● **Instructions to follow**
In the mailing list message about the Chandler dump and reload sketch, which word does the reply say it would rather use instead of "flexibly"?

[Chandler-dev] Dump and reload sketch
vajda at osafoundation.org
Fri May 12 09:28:41 PDT 2006
On Thu, 11 May 2006, Phillip J. Eby wrote:
> Background and Requirements Overview
> We want to be able to dump user data from a Chandler repository into a stable
> external format, and be able to reload the resulting backup into the same or
> newer versions of Chandler. The intended uses are for backups and to support
> evolution of both the repository implementation and our domain models without
> requiring users to discard their data.
> This overall strategy was chosen after a discussion during the PyCon sprints;
> a writeup of the analysis can be found here:
> By "stable external format", I mean a format that does not change
> significantly from one Chandler release to the next, and which allows for
> version detection of the format itself, as well as providing version and
> schema information for the parcels whose data is contained in the format.
The format needs to be only as stable as required by the code processing it.
In other words, by providing a dump/restore-based schema evolution scheme
we're creating a little parallel universe of code capable of extracting data
from one form of repository into another. I say 'little' because, it is
typically intended to be used just for that, hopefully just once for a
given repository, and can be amply hardcoded for a given uni-directional
> As I see it, there are several forces to be resolved in the design, most of
> which compete with all of the others:
> Ability to perform upgrades flexibly
> In the common case, schema upgrades will consist mostly of simple
> additions or renames. But in uncommon cases, entire families of objects may
> be restructured, or data might be moved from one Kind to another.
> Implementation Complexity
> We don't have the resources to do original research in schema evolution
> techniques, nor can we afford to essentially duplicate the existing
> repository implementation in some other form. If possible, the actual data
> format shouldn't reinvent wheels either.
I'd rather say 'reliably' instead of 'flexibly'. The body of code performed
may be hand-tuned to provide all the necessary conversions for that one schema
transition but may not be flexible enough to be easily reused in later ones
yet ensures that the user's data is semantically correct with regards to both
schemas in the transition (or at least the destination schema).

● **Recorded information**
At the r2SCAN+rVV10 level, Tl₃Ca₂USe₆ in C2/m shows an E_f of -1.38 eV per atom.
With HSE06, we obtain for substitutional Cd on the Pd site (Cd_Pd) (site 2 of 2) in TiPd3 intermetallic (space group I4/mmm) (1 out of 24) a density of electronic states g(E) within roughly 0.4 eV on either side of the Fermi level of 0.317 states/eV per atom.
With HISS, we obtain for neutral antisite S on the Mo sublattice (S_Mo) (site 1 of 2) in Ta2Mo2S3Se5 (space group P3m1) (36 atoms/cell) a density of electronic states g(E) within roughly 0.4 eV on either side of the Fermi level of 0.381 states/eV per atom.
With r²SCAN+rVV10, we obtain for a neutral vacancy on the Ti sublattice (V_Ti) in tantalum titanium oxide (Ta2TiO6) (space group P42/mnm) (36 atoms/cell) a density of electronic states g(E) within roughly 0.4 eV on either side of the Fermi level of 0.215 states/eV per atom, a spin polarisation of the electronic states near the Fermi level of 52.65 %, a total spin magnetic moment of the cell of 3.99 μB and a largest local magnetic moment (spin contribution) of 0.856 μB.
Calculations on substitutional Mn on the In site (Mn_In) (3-fold site) in indium selenide (In3Se4) (space group R-3m) (1 out of 12) with r²SCAN+rVV10 yield a density of electronic states g(E) within roughly 0.4 eV on either side of the Fermi level of 0.135 states/eV per atom, a spin polarisation of the electronic states near the Fermi level of -2.32 %, a total spin magnetic moment of the cell of 4.949 μB and a largest local magnetic moment (spin contribution) of 4.428 μB.
With mBEEF, we obtain for rubidium lithium cadmium fluoride (Rb2LiCdF6) (space group Fm-3m) (remark: doubtful: the average over energy may be far from the value at the Fermi level itself, and can even change the other way) a density of electronic states g(E) within roughly 0.4 eV on either side of the Fermi level of 0.560 states/eV per atom.
With PBEsol, we obtain for lanthanum cobalt silicide (LaCo4Si) (space group Cmmm) a density of electronic states g(E) within roughly 0.4 eV on either side of the Fermi level of 1.445 states/eV per atom, a spin polarisation of the electronic states near the Fermi level of -56.10 % and a largest local magnetic moment (spin contribution) of 0.879 μB.
Calculations on substitutional Sb on the S site (Sb_S) (site 1 of 4) in niobium molybdenum vanadium sulfide (Nb2MoVS8) (space group P-6m2) (12.5% Sb substitution) with EV93 yield a density of electronic states g(E) within roughly 0.4 eV on either side of the Fermi level of 0.340 states/eV per atom, a spin polarisation of the electronic states near the Fermi level of -23.81 %, a total spin magnetic moment of the cell of 1.605 μB and a largest local magnetic moment (spin contribution) of 0.947 μB.
Calculations on substitutional Sn on the As site (Sn_As) in Sc4SiAsS2 (space group P2/m) (1 out of 4) with HISS (remark: doubtful: the average over energy may be far from the value at the Fermi level itself, and can even change the other way) yield a density of electronic states g(E) within roughly 0.4 eV on either side of the Fermi level of 0.182 states/eV per atom.
Calculations on substitutional Ta on the vanadium site (Ta_V) (site 2 of 3) in V5Mn6Ga intermetallic (space group C2/m) (1 out of 10) with BLYP (remark: doubtful) yield a density of electronic states g(E) within roughly 0.4 eV on either side of the Fermi level of 0.766 states/eV per atom, a spin polarisation of the electronic states near the Fermi level of -21.73 %, a total spin magnetic moment of the cell of 4.784 μB and a largest local magnetic moment (spin contribution) of 1.571 μB.
With r2SCAN, we obtain for substitutional Au on the Cu site (Au_Cu) (site 5 of 5) in Pt4NiCu11 intermetallic (space group Fmmm) (1 out of 22) a density of electronic states g(E) within roughly 0.4 eV on either side of the Fermi level of 0.604 states/eV per atom.
Calculations on Cu3PSe4 (space group P-43m) with PBEsol yield a density of electronic states g(E) within roughly 0.4 eV on either side of the Fermi level of 0.385 states/eV per atom.
With r²SCAN+SOC, we obtain for substitutional Sb on the Ge site (Sb_Ge) in iridium germanide (IrGe2) (space group Fm-3m) (1 out of 16) a density of electronic states g(E) within roughly 0.4 eV on either side of the Fermi level of 0.386 states/eV per atom.
Calculations on substitutional Pb on the Si site (Pb_Si) in Mn5Si3-type Y5Si3 (1 out of 12) with LDA yield a density of electronic states g(E) within roughly 0.4 eV on either side of the Fermi level of 0.676 states/eV per atom.
With LDA, we obtain for substitutional Sn on the Ge site (Sn_Ge) in Ti4GeN3 (space group P63/mmc) (16.7% Sn substitution) a density of electronic states g(E) within roughly 0.4 eV on either side of the Fermi level of 0.458 states/eV per atom.
Calculations on Zr4SeS (space group C2/m) with OFR2 (remark: doubtful: the average over energy may be far from the value at the Fermi level itself, and can even change the other way) yield a density of electronic states g(E) within roughly 0.4 eV on either side of the Fermi level of 0.597 states/eV per atom.
With PBEsol, we obtain for substitutional Ra on the La site (Ra_La) in rhombohedral perovskite LaCuO3 (12.5% Ra substitution) (remark: doubtful) a density of electronic states g(E) within roughly 0.4 eV on either side of the Fermi level of 0.248 states/eV per atom.
With HSE03, we obtain for a neutral vacancy on the W sublattice (V_W) (14-fold site) in WMo intermetallic (space group R3) (32 atoms/cell) a density of electronic states g(E) within roughly 0.4 eV on either side of the Fermi level of 0.472 states/eV per atom.
Calculations on a neutral Ag vacancy in Sc4AuAg2In (space group R-3m) (32-atom cell) with HSE06 yield a density of electronic states g(E) within roughly 0.4 eV on either side of the Fermi level of 0.549 states/eV per atom.
Calculations on TiTaCoRuAl4 (space group Pmm2) with HSE06 yield a density of electronic states g(E) within roughly 0.4 eV on either side of the Fermi level of 0.446 states/eV per atom.
Calculations on zirconium titanium nitride (ZrTiN2) (space group P4mm) with LDA yield a density of electronic states g(E) within roughly 0.4 eV on either side of the Fermi level of 0.402 states/eV per atom.
With r2SCAN, we obtain for Co substituting for Fe (8-fold site) in Fe3Ni (space group P2/m) (8.33% Co) a density of electronic states g(E) within roughly 0.4 eV on either side of the Fermi level of 0.659 states/eV per atom, a spin polarisation of the electronic states near the Fermi level of -58.65 %, a total spin magnetic moment of the cell of 35.51 μB and a largest local magnetic moment (spin contribution) of 2.907 μB.
Calculations on A15 Mo3Pt with PBEsol yield a density of electronic states g(E) within roughly 0.4 eV on either side of the Fermi level of 0.986 states/eV per atom.
Calculations on Bi substituting for Ge (site 1 of 3) in La2Cu4Ge3As (space group P4mm) (1 in 9) with HSEsol yield a density of electronic states g(E) within roughly 0.4 eV on either side of the Fermi level of 0.206 states/eV per atom.
With HSE06, we obtain for Cd2OTe (space group I-42d) a density of electronic states g(E) within roughly 0.4 eV on either side of the Fermi level of 0.066 states/eV per atom.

● **Solution for this exercise**
"reliably"